## Work required
Filter the entries that follow, copying every line in which the word "thick" appears.

## Given information
○ ○ ○

Calculated properties

Formula  Space group  Case  Method  Result
CoH6LaSr  F-43m  -  rev-vdW-DF2  near-Fermi-level density of states (DOS, window half-width ≈ 0.4 eV) 0.329 states/eV per atom; spin polarization around the Fermi energy 12.93 %
MgAgZn2Se4  I-42m  Hg substituting for Zn, 1 in 8  HSE06 hybrid DFT  near-Fermi-level density of states (DOS, window half-width ≈ 0.4 eV) 0.460 states/eV per atom
Ga4Ir3PtSr2  P-4m2  gallium-site aluminum (AlGa) (site 1 of 3), site fraction 1/16  r2SCAN meta-GGA  near-Fermi-level density of states (DOS, window half-width ≈ 0.4 eV) 0.354 states/eV per atom
Hf2Pt3Se5Te5  P1  -  r²SCAN+rVV10  near-Fermi-level density of states (DOS, window half-width ≈ 0.4 eV) 0.287 states/eV per atom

DFT results

| formula | space group | system | method | remark | result |
|---|---|---|---|---|---|
| Al$_{3}$PtY$_{3}$Ge$_{2}$ | P$\bar{6}$2m, no. 189 | O$_{i}^{×}$ defect, 27-atom cell | PBEsol | - | density of states N(E) averaged over approximately E$_{F}$ ± 0.4 eV 0.382 states/eV per atom |
| orthorhombic CsTlK₂S₂ | No. 31 | - | r²SCAN | - | average bond length from Tl to its 13 closest atoms 3.760 Å |
| PbSr$_{2}$B$_{3}$P$_{3}$O$_{15}$ | C2, no. 5 | - | HSE06 | - | average bond length from Pb to its 10 closest atoms 2.743 Å; average bond length from Sr to its 10 closest atoms 2.730 Å |
| Ca3Ni7SiGe | R3m | - | PBEsol | - | density of states N(E) averaged over approximately E$_{F}$ ± 0.4 eV 0.586 states/eV per atom; shear modulus (VRH average) 55.05 GPa; Hill Young's modulus E$_{H}$ 141.6 GPa; highest Γ-point phonon frequency of the simulation cell 403.7 cm⁻¹; energy of mixing ΔE$_{mix}$ (reference states: Ca$_{3}$Ni$_{7}$Si$_{2}$ and Ca$_{3}$Ni$_{7}$Ge$_{2}$, both in space group R$\bar{3}$m) 3.128 meV atom⁻¹; Poisson's ratio from the Hill-averaged bulk and shear moduli 0.286 |
| FeGa5 | I4/mcm | - | PBEsol+DMFT | - | long-time d-shell moment in the paramagnet (maximum over sites) 0.578 Bohr magnetons; max. instantaneous d moment 1.764 Bohr magnetons |
| Ge$_{8}$Ru$_{2}$AsP$_{7}$ | P1, no. 1 | far pair | r2SCAN+D3(BJ)-ATM | doubtful: it includes the strain energy of another functional's geometry | pair association energy (negative favors association) 0.015 eV |
| PtGdP(11$\bar{2}$0) | P$\bar{6}$m2, no. 187 | 6.2 Å film | HSE06 | - | magnetization M 2.36 μ_B/atom |
| GaCr$_{8}$Ta$_{3}$ | P3m1, no. 156 | Mo$_{Cr}$ defect (site 2 of 4), 1 in 24 | r²SCAN | - | energy of substitution 0.11 eV |
| BiKTe$_{2}$ | R$\bar{3}$m, no. 166 | - | HSE06 | - | volume per atom 37.1 A^3/atom |
| Cd$_{2}$BaRb$_{2}$Se$_{4}$ | C2/m, no. 12 | - | r²SCAN | - | E$_{form}$ -1.36 eV/atom |
| molybdenum monoarsenide | P$\bar{6}$m2, no. 187 | - | r²SCAN | - | volume per atom 16.1 A^3/atom |
| VBa$_{2}$S$_{4}$ | P2$_{1}$/m, no. 11 | v$_{S}^{×}$ defect (site 1 of 3), 28-atom cell, from the pure elements | r²SCAN | - | defect formation energy 3.24 eV |
| ZrIBr | Cm, no. 8 | - | r2SCAN+D3(BJ) | - | volume per atom 29.8 A^3/atom |
| NiSrSi(110) | P2$_{1}$3, no. 198 | 8.8 Å film | r²SCAN | - | workfunction 2.35 eV |
| Ni$_{4}$PdSc$_{5}$(110) | P4/mmm, no. 123 | 4.5 Å film | r²SCAN | - | workfunction 3.27 eV |
| MgTi | P4/nmm | Sn substituting for Mg, 1 in 18 | HSE12s | - | density of states N(E) averaged over approximately E$_{F}$ ± 0.4 eV 0.519 states/eV per atom |
| ZrMg(001) | P4/nmm, no. 129 | 9.5 Å film | HSE06 | - | calculated VBM–CBM gap 0.00 eV |
| Zr$_{5}$S$_{2}$(001) | C2/c, no. 15 | 6.4 Å film | BEEF-vdW | - | workfunction 3.73 eV |
| CoTeBr | Pmmn, no. 59 | atomically thin sheet, 1 layer | rVV10 | - | workfunction 5.81 eV |
| SmPtSi | I41md | - | MACE-MPA-0 (machine-learned potential) | - | E$_{form}$ -1.15 eV/atom |
| AlGaS$_{3}$ | R32, no. 155 | P$_{S}$ defect (site 1 of 2), 1 in 24 | HSE06 | - | energy of substitution 2.37 eV |
| tin sesquisulfide | - | Sn$_{S}^{×}$ defect (3-fold site) in a sheet, 30-atom cell | HSE06 | - | calculated largest energy gap near the Fermi level 0.534 eV; calculated energy gap between occupied and unoccupied states 0.534 eV |
| Fe3Al | I4/mmm | (100) surface, 4.0 Å film | r²SCAN | - | workfunction 4.75 eV |
| CuCs$_{5}$Sb$_{2}$(10$\bar{1}$0) | R$\bar{3}$m, no. 166 | 9.2 Å film | HSE06 | doubtful: the gap is so narrow that the bands may be crossed or inverted | calculated VBM–CBM gap 0.08 eV |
Task: estimate the r2SCAN result for MnNiCu₂ (No. 119).
Answer: DOS within ~0.2 eV of EF 0.364 states/eV per atom, mean carrier speed at the Fermi energy 6.378 10⁵ m/s, spin polarization ratio near the Fermi energy -13.50 % and maximum site-projected spin moment 3.815 μ_B

Q: What does HSE06 give for Sc₄ZrAg (No. 123)?
A: The DOS within ~0.2 eV of EF is 0.909 states/eV per atom.

Q: What does rev-vdW-DF2 give for HfTaGe (No. 129)?
A: The DOS within ~0.2 eV of EF is 0.392 states/eV per atom.

Task: estimate the HSE06 result for Hf₂Pt₃ (001) (No. 139) (7.3 Å thick) (remark: doubtful).
Answer: DOS within ~0.2 eV of EF 0.678 states/eV per atom

Task: estimate the rMS-RPBEl result for ZrIrAs (No. 187).
Answer: DOS within ~0.2 eV of EF 0.210 states/eV per atom and mean carrier speed at the Fermi energy 4.499 10⁵ m/s

Q: What does r2SCAN give for the (001) surface of Cu2Al (I41/amd) (16.7 Å film)?
A: The DOS within ~0.2 eV of EF is 0.265 states/eV per atom.

Q: What does PBEsol give for the (10-10) surface of Ti2Al (P63/mmc) (3.9 Å film)?
A: The DOS within ~0.2 eV of EF is 2.213 states/eV per atom.

Task: estimate the r2SCAN result for TiAl₅ (No. 12).
Answer: DOS within ~0.2 eV of EF 0.632 states/eV per atom

Q: What does PBEsol give for V₃Fe₂ (101) (No. 123) (11.2 Å thick) (remark: doubtful)?
A: The DOS within ~0.2 eV of EF is 1.171 states/eV per atom and the maximum site-projected spin moment is 0.867 μ_B.

Task: estimate the PBEsol result for BaMoFeP₂ (100) (No. 119) (3.9 Å thick).
Answer: DOS within ~0.2 eV of EF 0.913 states/eV per atom, spin polarization ratio near the Fermi energy 9.64 % and maximum site-projected spin moment 2.066 μ_B

Task: estimate the HSE06 result for Zr₃PdAu₂Zn₃ (10-10) (No. 189) (12.9 Å thick).
Answer: DOS within ~0.2 eV of EF 0.619 states/eV per atom

Task: estimate the r2SCAN result for the (010) surface of Ca3Ga2Ge2 (Immm) (4.4 Å film).
Answer: DOS within ~0.2 eV of EF 0.743 states/eV per atom

Q: What does PBEsol give for the (11-20) surface of HfV3In2C2 (P3m1) (7.6 Å film)?
A: The DOS within ~0.2 eV of EF is 0.676 states/eV per atom.

Task: estimate the HSE06 result for Ti₂NbPd (110) (No. 123) (4.5 Å thick).
Answer: DOS within ~0.2 eV of EF 0.927 states/eV per atom

Q: What does HSE06 give for the (100) surface of YCuSb2 (P4/nmm) (8.5 Å film)?
A: The DOS within ~0.2 eV of EF is 0.303 states/eV per atom.

Task: estimate the r2SCAN result for W₂Co (No. 140).
Answer: DOS within ~0.2 eV of EF 0.808 states/eV per atom

Task: estimate the HSE06 result for the (100) surface of Hf3NbCN2 (I4mm) (6.7 Å film).
Answer: DOS within ~0.2 eV of EF 0.327 states/eV per atom

Task: estimate the BEEF-vdW result for La₈AgSn₂ (100) (No. 12) (9.4 Å thick).
Answer: DOS within ~0.2 eV of EF 1.158 states/eV per atom

Q: What does GAM give for the (001) surface of TiAl8 (I4/mmm) (7.8 Å film)?
A: The DOS within ~0.2 eV of EF is 0.631 states/eV per atom.

Q: What does HSE06 give for YPt₂Si (100) (No. 62) (3.6 Å thick) (remark: doubtful)?
A: The DOS within ~0.2 eV of EF is 0.509 states/eV per atom.

Task: estimate the SCAN+rVV10 result for CoNi4Al5 (C2/m).
Answer: DOS within ~0.2 eV of EF 0.471 states/eV per atom

Task: estimate the HSE12s result for TiNbV (110) (No. 129) (8.9 Å thick).
Answer: DOS within ~0.2 eV of EF 1.176 states/eV per atom

Q: What does PBEsol give for K₂NbCl₂Br₄ (No. 12)?
A: The DOS within ~0.2 eV of EF is 1.001 states/eV per atom.

Task: estimate the r2SCAN+rVV10 result for Ti₂WAl (110) (No. 123) (6.8 Å thick).
Answer: DOS within ~0.2 eV of EF 1.155 states/eV per atom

Calculated properties

Formula & Space group & Case & experimental value & Method & Remark & Result \\
\hline
Sn$_4$HgSe$_2$Te$_3$ & R3m & - & - & DFT-PBEsol & - & formation enthalpy -0.29 eV atom⁻¹ \\
Ba$_2$CeSnO$_6$ & Fm-3m & - & - & DFT-PBEsol & doubtful & hole effective mass (harmonic mean over directions) 1.828 m₀ \\
AlTa$_4$W$_5$ & P4/mmm & - & - & WC & doubtful: it includes the strain energy of another functional's geometry & formation enthalpy -0.03 eV atom⁻¹ \\
ScCr$_2$Si$_2$ & I4/mmm & - & - & MACE-MPA-0 (machine-learned potential) & not the ground state & mean atomic volume 14.5 Å^3/atom \\
SrAg$_2$SeTe & P3m1 & -3% equibiaxial strain in (10-10) & - & DD-PBE0 & - & computed lowest direct band-gap energy E$_{dir}$ 1.063 eV \\
Li2ZnGeS4 & Fmm2 & - & Li2ZnGeS4 (β, monoclinic, Pc): band gap 3.49 eV & DFT-HSE06 & - & computed VBM–CBM gap 3.41 eV \\
InAl$_6$Sb$_7$ & R3 & - & - & DFT-HSE06 & - & formation enthalpy -0.28 eV atom⁻¹ \\
anti-ThCr2Si2-type Dy$_2$BiO$_2$ & - & P = 5 GPa & - & DFT-PBEsol & - & net magnetic moment μ 1.97 μ_B/atom \\
PdAgSn$_6$ & P-1 & - & - & PET-OMat-S (machine-learned potential) & - & mean atomic volume 25.4 Å^3/atom \\
Ba2TlNbO6 & I4/m & - & - & rev-vdW-DF2 & doubtful: it includes the strain energy of another functional's geometry & formation enthalpy -2.53 eV atom⁻¹ \\
Nb6MoCo5 & Immm & - & - & DFT-r2SCAN & - & formation enthalpy -0.13 eV atom⁻¹ \\
Li$_2$AuTaSe$_2$S$_2$ & Fmm2 & - & - & DFT-PBEsol & - & formation enthalpy -0.75 eV atom⁻¹ \\
InGa3PSb3 & Amm2 & - & - & rSCAN & - & median photon energy of the optical transitions 3.407 eV \\
Cd$_2$TeSO$_8$ & P-4m2 & P = 0.5 GPa & - & DFT-r2SCAN & doubtful: the cell may not be fully relaxed & electron effective mass m* 0.51 m₀ \\
Cd$_3$Pb$_2$Se$_5$ & Imm2 & - & - & DFT-HSE06 & - & computed lowest direct band-gap energy E$_{dir}$ 2.383 eV \\
B20 PtAl & - & +0.5% [110] uniaxial strain & unstrained PtAl (P213): density 12.8 g/cm³ (X-ray) & DFT-r2SCAN & - & volumetric mass density 12.68 g/cc; avg. NN distance r$_{NN}$ 2.601 Å; shortest bond length from Pt to its first coordination sphere 2.599 Å; distance from platinum to the furthest atom in its first coordination sphere 2.632 Å; average transverse strain -0.159 % \\
Ti4TaAl5 & P4/mmm & - & - & PBEsol+DMFT & - & largest long-lived d-shell local moment in the paramagnetic state 0.309 Bohr magnetons; maximum equal-time d-shell moment 1.664 Bohr magnetons; mass enhancement m*/m 1.260 \\
MgZrCoIn & F-43m & - & - & DFT-r2SCAN & - & hole effective mass (harmonic mean over directions) 1.036 m₀; polycrystalline shear modulus in the Voigt-Reuss-Hill approximation 51.72 GPa; VRH-averaged elastic modulus E 134.6 GPa; c$_{11}$ 157.5 GPa; c$_{12}$ 90.79 GPa \\
C$_{10}$H$_8$Br$_2$Fe & P2$_1$ & - & highest zone-centre phonon 3110 cm⁻¹ (powder, 295 K, FTIR in KBr pellet) & r²SCAN+D3(BJ) & without LO-TO splitting & ω$_{max}$(Γ) 3248 cm^-1 \\
NbP & Pnma & - & - & DFT-PBEsol & - & DOS near E$_F$ (about ±0.4 eV) 0.498 states/eV per atom; polycrystalline shear modulus in the Voigt-Reuss-Hill approximation 110.0 GPa; VRH-averaged elastic modulus E 279.1 GPa; polycrystalline Poisson's ratio ν (Hill average) 0.269; longitudinal wave speed c$_L$ in a polycrystal 7.072 km s⁻¹; transverse acoustic velocity v$_T$ in polycrystalline form 3.977 km s⁻¹ \\
Mn$_3$N$_2$ & I4/mmm & -1% equibiaxial strain in (001) & - & PET-OMat-S (machine-learned potential) & not the ground state & mean atomic volume 9.6 Å^3/atom \\
SrVB4 & P6/mmm & - & - & TPSS & - & DOS near E$_F$ (about ±0.2 eV) 0.367 states/eV per atom \\
TiCoNiZn & F-43m & - & - & HSEsol & - & lowest optical phonon frequency at Γ (imaginary shown as negative) 202.7 cm^-1 \\
Al$_6$AsSb$_5$ & Pmm2 & - & - & M08-SO & - & computed VBM–CBM gap 3.22 eV \\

DFT results

CdHgTe2 (R3m) by DFT (PBE) -> a 4.697 angstrom, length of lattice vector c 22.96 angstrom, ρ_calc 6.451 g/cm^3, average nearest-neighbour interatomic distance 2.872 angstrom, closest atom–atom distance 2.870 angstrom
GaAlS₃ (C2/m) by DFT (PBE) -> a 15.53 angstrom, lattice parameter b 3.657 angstrom, length of lattice vector c 7.059 angstrom, ρ_calc 3.279 g/cm^3, average nearest-neighbour interatomic distance 2.329 angstrom, β (conventional cell) 102.9 deg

Within DFT-PBEsol, pyrite-type PdF2 (remark: doubtful: a missing or small moment may come from starting with too little spin, or none) is found to have a DOS within ~0.4 eV of E_F of 0.678 states/eV per atom.

Within DFT-PBE, Heusler LiAg2Sn in Fm-3m is found to have a DOS within ~0.4 eV of E_F of 0.214 states/eV per atom.

Within PBE+D3, Na2Li4InSb in R-3m is found to have a DOS within ~0.4 eV of E_F of 0.322 states/eV per atom.

La2AuAgAl6 in Cmm2 was studied in RPBE, where its DOS within ~0.4 eV of E_F equals 0.284 states/eV per atom.

A carbon substitutional on silicon in ordered PdSi0.5Ge0.5 in Pmc21, orthorhombic (on 1 of 8 sublattice sites) was studied in DFT-r2SCAN, where its DOS within ~0.4 eV of E_F equals 0.270 states/eV per atom.

A neutral nitrogen self-interstitial in ordered Zr0.2Ti0.8N in R-3m, rhombohedral (40-atom supercell) was studied in r2SCAN+D3(BJ)-ATM, where its DOS within ~0.4 eV of E_F equals 0.369 states/eV per atom.

A neutral aluminum vacancy (next to 8 Al, 1 Nb and 3 Ta) in ordered Ta0.5Nb0.5Al3 in C2/m, monoclinic (24-atom supercell) was studied in DFT-r2SCAN, where its DOS within ~0.4 eV of E_F equals 0.359 states/eV per atom.

CoNi3Si8 in P4/mmm was studied in DFT-PBE, where its DOS within ~0.4 eV of E_F equals 0.194 states/eV per atom.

Simulation summary

| crystal | symmetry | case | functional | computed widest gap in the density of states around EF [eV] | computed energy gap between occupied and unoccupied states [eV] |
|---|---|---|---|---|---|
| GeSiO4 | Cmmm | F substituting for O (next to 2 Ge and 1 Si), 1 in 16 | PBEsol | 1.589 | 0.000 |
| Ge₁₁Si | P1, No. 1 | - | HSE06 | 0.608 | 0.608 |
Simulation summary

RuFe2Al3 (P4/mmm, tetragonal) by PBEsol+DMFT -> largest lasting moment of a d shell in the paramagnet 1.074 μB, largest instantaneous moment of a d shell 1.936 μB
Mg2Au4CuSn (R-3m, rhombohedral), neutral point defect Va_Au (14-fold site), 32-atom cell by DFT (LDA) -> density of states within about 0.4 eV of the Fermi level 0.296 states/eV per atom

Computed values

Q: What does r2SCAN give for an O atom (bonded to 1 In and 4 Zn; 2.69 Å from the defect) at an O vacancy (charge +2; the missing O was bonded to 1 In, 1 Ga and 1 Zn; nearest metals Ga at 2.2 Å, In at 2.3 Å, Zn at 2.3 Å, Zn at 2.7 Å and Zn at 3.2 Å) in a-InGaZnO₄ model prepared by cooling at 3 K/ps (remark: such values missed their lab check; a learned potential made the glass; the sign means little, as η is near 1)?
A: The oxygen-17 quadrupolar coupling C_Q is -2.85 MHz and the quadrupole asymmetry parameter η is 0.93.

Formula; Symmetry; System; Functional; Work function [eV]
(0001) rhombohedral Hf3Zr2Hg2C2N2 surface; R-3m; -; r2SCAN; 4.41
(001) MnP-type cobalt arsenide surface; -; -; r2SCAN; 4.98
(111) orthorhombic TiVB3 surface; Cmcm; -; r2SCAN; 4.41
(110) tetragonal MgNiAl2 surface; P4/mmm; spin polarization neglected; r2SCAN; 4.07
(101) tetragonal Ta2Co5Rh surface; P4/mmm; -; r2SCAN; 4.46
(110) AuCu3-type YPt3 surface; -; -; r2SCAN; 4.26
Zr2W3Re; R-3m; (20-25) surface; LDA; 4.14
(112) orthorhombic La3CBi surface; Pnma; -; r2SCAN; 2.52
(11-20) hexagonal CaRh3Ga2 surface; P6/mmm; -; r2SCAN; 3.90
ScNi3; R-3m; (10-17) surface; r2SCAN; 4.20
(101) orthorhombic TaCoSi surface; Pnma; spin polarization neglected; PBEsol; 4.27
(112) tetragonal PrNi2As2 surface; P4/nmm; spin polarization neglected; r2SCAN; 4.00
B82-Zr2Al; P63/mmc; (10-12) surface; r2SCAN; 3.77
(111) triclinic La2Tm3Ru2 surface; P-1; -; PBEsol; 2.62
(10-13) hexagonal NiCuGe surface; P63/mmc; spin polarization neglected; r2SCAN; 4.70
Zr19C16As4; C2/m; (106) surface; r2SCAN; 4.19
(001) tetragonal Nb3Zn surface; P4/nmm; -; r2SCAN; 4.44
MnCo8; I4/mmm; (211) surface; r2SCAN; 4.44
(001) monoclinic Hf6Hg4C5 surface; C2/m; -; r2SCAN; 4.43
(101) tetragonal LiCu2Se2 surface; P-421m; -; r2SCAN; 5.05
Cu4Se5S; Pmmn; (021) surface; r2SCAN; 5.28
(211) tetragonal VPt8 surface; I4/mmm; -; PBEsol; 5.19
(103) tetragonal Ti3NbTc4 surface; I4/mmm; -; r2SCAN; 3.98
(210) tetragonal niobium tetratelluride surface; P4/mcc; -; r2SCAN+rVV10; 4.21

○ ○ ○

## Response below
Task: estimate the HSE06 result for Hf₂Pt₃ (001) (No. 139) (7.3 Å thick) (remark: doubtful).
Q: What does PBEsol give for V₃Fe₂ (101) (No. 123) (11.2 Å thick) (remark: doubtful)?
Task: estimate the PBEsol result for BaMoFeP₂ (100) (No. 119) (3.9 Å thick).
Task: estimate the HSE06 result for Zr₃PdAu₂Zn₃ (10-10) (No. 189) (12.9 Å thick).
Task: estimate the HSE06 result for Ti₂NbPd (110) (No. 123) (4.5 Å thick).
Task: estimate the BEEF-vdW result for La₈AgSn₂ (100) (No. 12) (9.4 Å thick).
Q: What does HSE06 give for YPt₂Si (100) (No. 62) (3.6 Å thick) (remark: doubtful)?
Task: estimate the HSE12s result for TiNbV (110) (No. 129) (8.9 Å thick).
Task: estimate the r2SCAN+rVV10 result for Ti₂WAl (110) (No. 123) (6.8 Å thick).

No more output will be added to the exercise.